The plan had been to find a deep, slow stretch of water to try out a new strike indicator system I’d heard about. Although the days are getting warmer, I figured it was still a little early in the season to expect much of a hatch – that, plus the fact that with the sun high and bright overhead, the fish would likely be lurking deeper anyhow.

March is for midges from Hayden Mellsop on Vimeo.

So much for the theory. After drifting the indicator through a couple of feed lines with nothing to show for my efforts save a couple of snagged sticks ( the indicator worked fine, for that matter ) I spied up ahead a fish working the surface, rising every thirty seconds or so, and then another, a little further up in the run.

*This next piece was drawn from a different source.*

Relaxed structures: MoRu

Biaxial strain was applied to MoRu in the (0001) plane. Positive strain is tensile. The atoms and the rest of the lattice relaxed, so that the only stress is the imposed one.

MoRu (P-6m2), -1.2% biaxial strain in the (0001) plane, relaxed in PBEsol (VASP):
{"group": "P-6m2", "cell": {"a": 2.707, "c": 4.433}, "sites": [["Mo", "1e", "2/3", "1/3", 0], ["Ru", "1d", "1/3", "2/3", 0.5]]}

MoRu (P-6m2), -1.2% biaxial strain in the (0001) plane, relaxed in PBE (CP2K):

That was all I needed. The chance to catch one on top was too good to pass up. Off came the nymphs, on went a couple of dries. I couldn’t see any bugs on the water, so went small with my fly choice. The lead was a bright parachute tied by Salida’s own Fred Rasmussen, the trailer a little dark midge I could only pick out on the water every second or third cast.

I love this type of fishing. The takes are very subtle, often little more than guesswork, the sense of a swirl on the water’s surface in the vicinity of where you think your fly is, a gentle raising of the rod tip and the weight of a fish on the other end. An hour, five fish, and it was time to head home, the promise of more dry fly opportunities to come.